Malkiel, Nancy Weiss. (2016). “Keep the Damned Women Out”: The Struggle for Coeducation. Princeton: Princeton University Press.

Percy, Carol. (2020). ‘British Women’s Roles in the Standardization and Study of English’. In Wendy Ayres-Bennett and Helena Sanson (Eds.), Women in the History of Linguistics (pp. 279–303). Oxford: Oxford University Press.

Russell, Lindsay Rose. (2018). Women and Dictionary Making: Gender, Genre, and English Language Lexicography. Cambridge: Cambridge University Press.

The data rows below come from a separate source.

The following values are all machine-learning estimates of the named functional's results, rather than calculations or measurements. Some random noise has been added.

The table lists the surrogate HSE06 pair dissociation energy (energy needed to split the neutral pair into isolated neutral defects) for Mg occupying one Cu site as a nearest neighbour of one Sb atom in place of a host O atom in cuprite Cu2O as 0.69 eV.
Density functional theory with surrogate HSE06 puts the pair binding strength (energy by which the neutral pair lies below its separate neutral constituents) for a defect pair in AlAs with Sr occupying one Al site next to C at a site normally held by As at about 0.7 eV.
The value we adopt for the surrogate HSE06 neutral-pair binding energy of the nearest-neighbour configuration of the Sc_i defect and O occupying one Te site in ZnTe is about 1.0 eV.
For the binding energy (cost of moving the two defects far apart, all species neutral) of the nearest-neighbour configuration of P occupying one O site and one Se atom in place of a host O atom in wurtzite ZnO, surrogate HSE06 yields about -0.2 eV.
For an extra Nb atom between lattice sites next to an interstitial Ti atom in TiO2 (P42/mnm) (remark: all defects neutral), we find the surrogate HSE06 defect-pair binding energy to be about -1.1 eV.
The value we adopt for the surrogate HSE06 binding energy (energy released when two neutral defects form a neutral pair) of the nearest-neighbour configuration of an adsorbed Sc atom and the O_Mo substitutional defect in monolayer MoTe2 is 3.5 eV.
Surrogate HSE06 puts the pair dissociation energy (energy needed to split the neutral pair into isolated neutral defects) for CaF2 (Fm-3m) with Re at a site normally held by Ca sitting right next to Sc substituting for Ca at 0.51 eV.
The surrogate HSE06 data give the pair dissociation energy (energy needed to split the neutral pair into isolated neutral defects) for an extra vanadium atom between lattice sites and C at an interstitial site side by side in zircon, ZrSiO4 as 4.4 eV.
Checked the surrogate HSE06 neutral complex binding energy for interstitial Cu as a nearest neighbour of the Li_Hf substitutional defect in Hf0.5Zr0.5O2 in hafnia's polar orthorhombic form, with Hf and Zr in alternate (001) planes and got 5.9 eV.
Our surrogate HSE06 estimate of the binding energy for the 1NN complex of Cr at an interstitial site with one vanadium atom in an interstitial position in CdTe (F-43m) (remark: all defects neutral) is about 3.9 eV.
For one Cr atom in an interstitial position directly beside P at a site normally held by N in wurtzite GaN, the defect binding energy (pair and separate parts all uncharged, positive means bound) at the surrogate HSE06 level of theory is 1.6 eV.
What does surrogate HSE06 give for the pair dissociation energy (energy needed to split the neutral pair into isolated neutral defects) of Na occupying one C site and an extra Cl atom between lattice sites in adjacent positions in the C lattice? about 7.0 eV.
The short answer is that the surrogate HSE06 pair binding strength (energy by which the neutral pair lies below its separate neutral constituents) for the first-neighbour pair formed by substitutional Sc on the Zn site and the Zn monovacancy in ZnSe is 2.6 eV.
Estimated pair binding energy for the nearest-neighbour configuration of Ta at an interstitial site and the F_i defect in rhombohedral LaAlO3 (remark: all defects neutral) (surrogate HSE06): 4.69 eV.
With surrogate HSE06, the binding energy for the Mn interstitial and a single Zn interstitial in adjacent positions in the InGaZnO4 (P2/m) lattice (remark: all defects neutral) is -0.1 eV.

Estimates for ideal, clean interfaces

TaIr₃(111) (Pm-3m) covered by Pd(111) (Fm-3m)
functional: ML-estimated r2SCAN+rVV10
work of separation: 5.02 J/m²

CsGeI₃(11-20) (R3m) covered by Co₂Si(001) (Pnma)
functional: ML-estimated r2SCAN+rVV10
remark: this method failed a lab check: work of separation
work of separation: 0.94 J/m²

SrS₂(100) (I4/mcm) covered by Gd₂BiO₂(001) (I4/mmm)
functional: ML-estimated r2SCAN+rVV10
remark: this method failed a lab check: work of separation
work of separation: 2.95 J/m²

CaBr₂(110) (Pnnm) covered by Pt(110) (Fm-3m)
functional: ML-estimated r2SCAN+rVV10
remark: this method failed a lab check: work of separation
work of separation: 0.86 J/m²

La₂Zr₂O₇(110) (Fd-3m) covered by Cu₃NbS₄(110) (P-43m)
functional: ML-estimated r2SCAN+rVV10
work of separation: 0.66 J/m²

HoHg(110) (Pm-3m) covered by Ta(110) (Im-3m)
functional: ML-estimated r2SCAN+rVV10
work of separation: 3.03 J/m²

YSi₂(11-20) (P6/mmm) covered by W(110) (Im-3m)
functional: ML-estimated r2SCAN+rVV10
work of separation: 3.46 J/m²

Pmmn Cu3Al(001) on Fm-3m Al(100)
functional: ML-estimated r2SCAN+rVV10
work of separation: 2.68 J/m²

PbTe(111) (Fm-3m) covered by SnO₂(110) (P4₂/mnm)
functional: ML-estimated r2SCAN+rVV10
work of separation: 0.58 J/m²

Sc₄C₃(100) (I-43d) covered by ScB₁₂(100) (Fm-3m)
functional: ML-estimated r2SCAN+rVV10
remark: this method failed a lab check: work of separation
work of separation: 3.63 J/m²

PrOCl(001) (P4/nmm) covered by Y₂C₃(100) (I-43d)
functional: ML-estimated r2SCAN+rVV10
remark: this method failed a lab check: work of separation
work of separation: 0.63 J/m²

NbSi₂(10-11) (P6₂22) covered by HfMo₂(100) (Fd-3m)
functional: ML-estimated r2SCAN+rVV10
work of separation: 5.18 J/m²

TiSi₂(111) (Fddd) covered by Ti(10-10) (P6₃/mmc)
functional: ML-estimated r2SCAN+rVV10
work of separation: 4.03 J/m²

TiAl-terminated Ti₃AlC(111) with an Y(0001) overlayer
functional: ML-estimated r2SCAN+rVV10
remark: this method has passed no lab check, and failed one on pairs that react
work of separation: 2.82 J/m²

PtSe₂(0001) (P-3m1) covered by Nb₅Se₄(110) (I4/m)
functional: ML-estimated r2SCAN+rVV10
work of separation: 0.64 J/m²

TiSb₂(112) (I4/mcm) covered by Al(111) (Fm-3m)
functional: ML-estimated r2SCAN+rVV10
work of separation: 1.58 J/m²

Li₂CN₂(101) (I4/mmm) covered by ZnV₂O₆(001) (C2/m)
functional: ML-estimated r2SCAN+rVV10
work of separation: 1.12 J/m²

In₂Se₃(10-10) (P6₁) covered by NbTe₂(20-1) (C2/m)
functional: ML-estimated r2SCAN+rVV10
remark: this method failed a lab check: work of separation
work of separation: 0.25 J/m²

AuSn₄(010) (Ccce) covered by Rh₂P(111) (Fm-3m)
functional: ML-estimated r2SCAN+rVV10
work of separation: 1.86 J/m²

Pbcn Mo2C(111) on P63/mmc Mg(10-10)
functional: ML-estimated r2SCAN+rVV10
work of separation: 2.66 J/m²

TiO₂(110) (P4₂/mnm) covered by Ti₂AlN(10-10) (P6₃/mmc)
functional: ML-estimated r2SCAN+rVV10
remark: this method failed a lab check: work of separation
work of separation: 1.83 J/m²

K₃As(10-11) (P6₃/mmc) covered by VN(100) (Fm-3m)
functional: ML-estimated r2SCAN+rVV10
remark: this method failed a lab check: work of separation
work of separation: 0.48 J/m²

AlN(10-10) (P6₃mc) covered by Cs₂P₃(001) (Fmmm)
functional: ML-estimated r2SCAN+rVV10
work of separation: 0.37 J/m²

Cmcm ScGe(001) on Im-3 CoSb3(110)
functional: ML-estimated r2SCAN+rVV10
remark: this method failed a lab check: work of separation
work of separation: 1.75 J/m²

Estimated by a model fitted to DFT

crystal; symmetry; case; theory; remark; result
zinc-blende SiGe; -; Mg-Li pair (Mg_Ge–Li_i), an ordered alloy; estimated HSE06; -; binding energy (positive if they attract) (Mg_Ge(-2) + Li_i(+1) → Mg_Ge–Li_i(-1)) 0.95 eV
zinc-blende GaAs; F-43m; Ga on As's site next to Mg on Ga's site; estimated HSE06; shallow levels aren't counted; transition level above valence band (-1/-2) 1.11 eV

Surrogate-model predictions

compound  theory  remark  work of separation (WoS) [J/m^2]
V₃Sb (110) on a SrMg (110) substrate  ML-estimated r²SCAN+rVV10  -  2.2
Pnma PdSi(011) on P63/mmc Li3P(10-10)  ML-estimated r²SCAN+rVV10  this method failed a lab check: work of separation  1.2
Pm-3m TbMg(111) on Pm-3m YMg(110)  ML-estimated r²SCAN+rVV10  -  1.8
ScAl₃ (100) on a RuAs₂ (101) substrate  ML-estimated r²SCAN+rVV10  this method failed a lab check: work of separation  2.6
Fd-3m LaNi2(110) on Pm-3m Pd3Sn(111)  ML-estimated r²SCAN+rVV10  -  2.9
Ti (0001) on a LaH₂ (111) substrate  ML-estimated r²SCAN+rVV10  -  2.3
ZrW₂ (110) on a GdGaO₃ (001) substrate  ML-estimated r²SCAN+rVV10  this method failed a lab check: work of separation  3.2
Im-3m W(111) on Pm-3m BaMoO3(110)  ML-estimated r²SCAN+rVV10  -  2.4
Al (111) on a Cr₃C₂ (001) substrate  ML-estimated r²SCAN+rVV10  -  3.9
SrTl (100) on a CuPN₂ (101) substrate  ML-estimated r²SCAN+rVV10  this method failed a lab check: work of separation  2.7
Pm-3m ZrRu(100) on P212121 KAs(001)  ML-estimated r²SCAN+rVV10  this method failed a lab check: work of separation  2.7
PtGe (001) on a ZnGeN₂ (010) substrate  ML-estimated r²SCAN+rVV10  this method failed a lab check: work of separation  2.2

Estimates for ideal, clean interfaces

ML-predicted r2SCAN+rVV10 gives Cu(001) on a HfO$_{2}$(001) (baddeleyite type) substrate (remark: this method failed a lab check: a work of adhesion's change between two substrates) a reversible work per unit area to separate the interface into two free surfaces of 1.28 J/m^2.
ML-predicted r2SCAN+rVV10 predicts that P63/mmc MoS2(0001) on P63/mmc BN(0001) has a work per unit area to separate the interface into two free surfaces of 0.34 J/m^2.
ML-predicted r2SCAN+rVV10 predicts that Fm-3m Cu(100) on P6/mmm FeSn(20-21) has a work per unit area to separate the interface into two free surfaces of 2.62 J/m^2.
ML-predicted r2SCAN+rVV10 predicts that cubic MgAu(110) on top of cubic LaRu$_{2}$(100) has a work per unit area to separate the interface into two free surfaces of 2.42 J/m^2.
ML-predicted r2SCAN+rVV10 predicts that W(110) on a B-type pentoxide-type Ta$_{2}$O$_{5}$(110) substrate (remark: this method failed a lab check: a work of adhesion's change between two substrates) has a reversible work per unit area to separate the interface into two free surfaces of 1.65 J/m^2.
ML-predicted r2SCAN+rVV10 gives cubic ScB$_{12}$(110) on top of B2 HoMg(110) a work per unit area to separate the interface into two free surfaces of 3.9 J/m^2.
ML-predicted r2SCAN+rVV10 predicts that marcasite-type OsSb$_{2}$(101) on top of tetragonal HgCdTe$_{2}$(001) [zincblende (100)] has a work per unit area to separate the interface into two free surfaces of 0.92 J/m^2.
ML-predicted r2SCAN+rVV10 predicts that rock-salt KF(100) on top of monoclinic BiVO$_{4}$(010) has a work per unit area to separate the interface into two free surfaces of 0.58 J/m^2.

Approximate values: calculated results with some random noise added.

Method: approximate r2SCAN (VASP, relaxed); property: electron barrier height shift; structure: Si0.5Ge0.5 contacted by an amorphous Ti0.62(Si,Ge)0.38 film containing arsenic on germanium site 2 (adjacent to 4 Ti, 1 Ge and 1 Si, sample 2); value: -0.03 eV.
Approximate r2SCAN (VASP, unrelaxed, k points: 4, spin orbit: False) electron barrier height shift for Sn_Si at the a-Ni0.50Si0.50/Si contact (plane 3, site 3, 4 Si neighbours, sample 4): about 0.1 eV.
The electron barrier height shift for P for Ge in the film (site 2, with 3 Ti and 3 Si as neighbours) at a contact of amorphous Ti0.50(Si,Ge)0.50 on Si0.5Ge0.5, sample 17, according to approximate HSE06 + spin-orbit coupling, is 0.05 eV.
In the approximate HSE06 + spin-orbit coupling description of the P-doped a-Co0.50Si0.50/Si contact (sample 1, dopant on Si site 2 in the film, coordination 4 Co + 2 Si), the electron barrier height shift is 0.0 eV.
The electron barrier height shift for Al_Si at the a-Ti0.33Si0.67/Si contact (plane 2, site 1, 4 Si neighbours, sample 2), according to approximate r2SCAN (Ansatz, unrelaxed, k points: 4), is 0.34 eV.
This section concerns Sb for Ge in the film (site 6, with 5 Ti and 2 Si as neighbours) at a contact of amorphous Ti0.50(Si,Ge)0.50 on Si0.5Ge0.5, sample 6, whose electron barrier height shift in approximate HSE06 + spin-orbit coupling is -0.05 eV.
The approximate r2SCAN (VASP, relaxed, force limit: 0.01) value of the electron barrier height shift for the P-for-Si substitution in layer 2 of a-Ti0.50(Si,Ge)0.50/Si0.5Ge0.5 interface sample 4 (site 1, NN: 3 Ge + 1 Si) is -0.27 eV.
Property: electron barrier height shift; system: the boron atom replacing silicon at film site 1, with 2 titanium and 4 silicon neighbours, in wide sample 4 of an amorphous Ti0.50Si0.50 contact to silicon; approximate HSE06 + spin-orbit coupling value: about 0.09 eV.

Surrogate-model predictions

Calculations on a defect pair of substitutional magnesium and an oxygen interstitial defect in silicon-I with ML-predicted HSE06 (remark: shallow levels aren't counted) yield a transition level above valence band (-1/-2) of 1.13 eV. Calculations on a defect pair of a niobium dopant on a hafnium site and a tellurium dopant on an oxygen site in monoclinic hafnia [P2₁/c] with ML-predicted HSE06 yield a binding energy (positive if they attract) (Nb_Hf(0) + Te_O(0) → Nb_Hf–Te_O(0)) of 0.61 eV. Calculations on Cl on Te's site next to Ga on Te's site in ZnTe [F-43m] with ML-estimated HSE06 (remark: shallow levels aren't counted) yield a transition level above valence band (+2/+1) of 0.01 eV. With ML-estimated HSE06, we obtain for a defect pair of a chlorine dopant on a carbon site and a sulfur dopant on a carbon site in 4H-silicon carbide a binding energy (positive if they attract) (Cl_C(+1) + S_C(+2) → Cl_C–S_C(+3)) of -0.5 eV. With surrogate HSE06, we obtain for a defect pair of a lanthanum dopant on a gallium site and a sulfur dopant on an antimony site in zinc-blende gallium antimonide [F4̄3m] a binding energy (positive if they attract) (La_Ga(0) + S_Sb(+1) → La_Ga–S_Sb(+1)) of 0.63 eV. Calculations on a defect pair of a tantalum dopant on a zirconium site and a beryllium interstitial defect in monoclinic zirconium dioxide with estimated HSE06 yield a binding energy (positive if they attract) (Ta_Zr(0) + Be_i(-2) → Ta_Zr–Be_i(-2)) of 0.48 eV. Calculations on As migration by the interstitial mechanism in GeO2 [P42/mnm] (rutile, charge -1) with ML-estimated r²SCAN yield a migration barrier of 1.03 eV. With ML-predicted HSE06, we obtain for a defect pair of a chlorine dopant on a sulfur site and a silicon dopant on a molybdenum site in molybdenite (molybdenum disulphide) [P6₃/mmc] a binding energy (positive if they attract) (Cl_S(+1) + Si_Mo(-1) → Cl_S–Si_Mo(0)) of 0.9 eV.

All results below come from a machine-learned surrogate that estimates what the named method would give; none is a calculation or measurement. Some random noise has been added.

ML-r²SCAN predicts the segregation energy (minimum dopant energy over interface sites minus its energy within the semiconductor) for the Pd interstitial at the junction of TiCu2Al and Si(110) (remark: an idealized interface) to be about -1.72 eV.
The ML-r²SCAN data give the interfacial segregation energy for a single Cr interstitial where PdIn meets SiGe(001) (remark: an idealized interface) as -1.16 eV.
Evaluating the dopant segregation energy for a single Ag interstitial at an interface site in the HfN/Si(110) stack (remark: an idealized interface) with ML-r²SCAN gives about -1.3 eV.
ML-r²SCAN | VIr on Si(111) with a single H interstitial at the interface (remark: an idealized interface) | minimum segregation energy (interface minus semiconductor interior, at the most favourable site) | -1.2 eV
Question: For In occupying one Si site located at the Si(001)/BaSi boundary (remark: an idealized interface), what is the best-site segregation energy (interface minus semiconductor interior) in ML-r²SCAN? Answer: -2.44 eV.
The value we adopt for the ML-r²SCAN interfacial segregation energy (energy at the preferred interface site, taking the semiconductor interior as zero) of an interface between Y3Ge5 and Si(111) containing an interstitial Nb atom (remark: an idealized interface) is -0.82 eV.
For the Ga_Ge substitutional defect at an interface site in the Er5Si3 (Mn5Si3 type)/Ge(001) stack (remark: an idealized interface), we find the ML-r²SCAN dopant segregation energy (best interface site relative to the semiconductor interior, negative if the interface is preferred) to be about -1.01 eV.
Note on the Se_Ge substitutional defect at an interface site in the WNi4/Ge(111) stack (remark: an idealized interface): solute segregation energy (energy with the dopant at its preferred interface site less that with it in the semiconductor) with ML-r²SCAN is about -2.26 eV.
Applied to the P-on-Si substitution sitting between the Au (fcc) film and the Si(110) surface (remark: an idealized interface), ML-r²SCAN gives the segregation energy (minimum dopant energy over interface sites minus its energy within the semiconductor) as about -0.83 eV.
In the case of N at an interstitial site at the junction of YCu5 and Si(001) (remark: an idealized interface), the dopant segregation energy (best interface site relative to the semiconductor interior, negative if the interface is preferred) from ML-r²SCAN is about -2.63 eV.
According to ML-r²SCAN, the interface segregation energy (referenced to the dopant inside the semiconductor, negative if the best interface site attracts it) for a single Co interstitial sitting between the a-Sc0.9Hf0.1O1.55 film and the Si(001) surface (remark: an idealized interface; a learned potential made the glass) equals -0.3 eV.
The ML-r²SCAN functional places the best-site segregation energy (interface minus semiconductor interior) for C occupying one Ge site at the junction of In and Ge(110) (remark: an idealized interface) at -0.3 eV.
In this work, the best-site segregation energy for interstitial B at the YGa2/SiGe(110) interface (remark: an idealized interface) at the ML-r²SCAN level is -2.9 eV.

Machine-learning estimates, not calculations

We ran ML-HSE06 on an extra, interstitial Cr atom paired with an extra, interstitial Li atom in m-HfO2 and found that its neutral binding energy is 1.11 eV. When B on Si's site next to In on Si's site in zinc-blende SiC is calculated with estimated HSE06, the association energy for B_Si(-1) + In_Si(-1) → B_Si–In_Si(-2) is -0.31 eV.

1. Records on Dormer Harris are scarce; see Gilliver (2016: 238) and Field (2002: 34–39). Dormer Harris had studied English at Lady Margaret Hall, Oxford, worked also for Joseph Wright’s English Dialect Dictionary, and later devoted herself to the publication of works on local English history. Gilliver notes that Murray had offered a post to another woman candidate a few months earlier who had proved unable to take it up.
2. Edward Arber to J. A. H. Murray, 2 December 1884 (unpublished, Bodleian Library, MS. Murray 6/2 Folder 1); Philip Lyttelton Gell to J. A. H. Murray, I July 1889 (unpublished, Bodleian Library, MS. Murray 8/2 Folder 1).
3. Mrs Powell told the then Secretary to the Delegates, ‘I shall at first feel rather strange after so long a spell of work—after 31 years of one sort of life, there must needs be a complete readjustment of proceedings! No doubt I shall settle down to a home life—anyhow I must. My husband is frankly delighted to have me always at home.’ E. R. Powell to R. W. Chapman, 28 December 1932 (unpublished, OUP Archives, OED/B/3/2/21).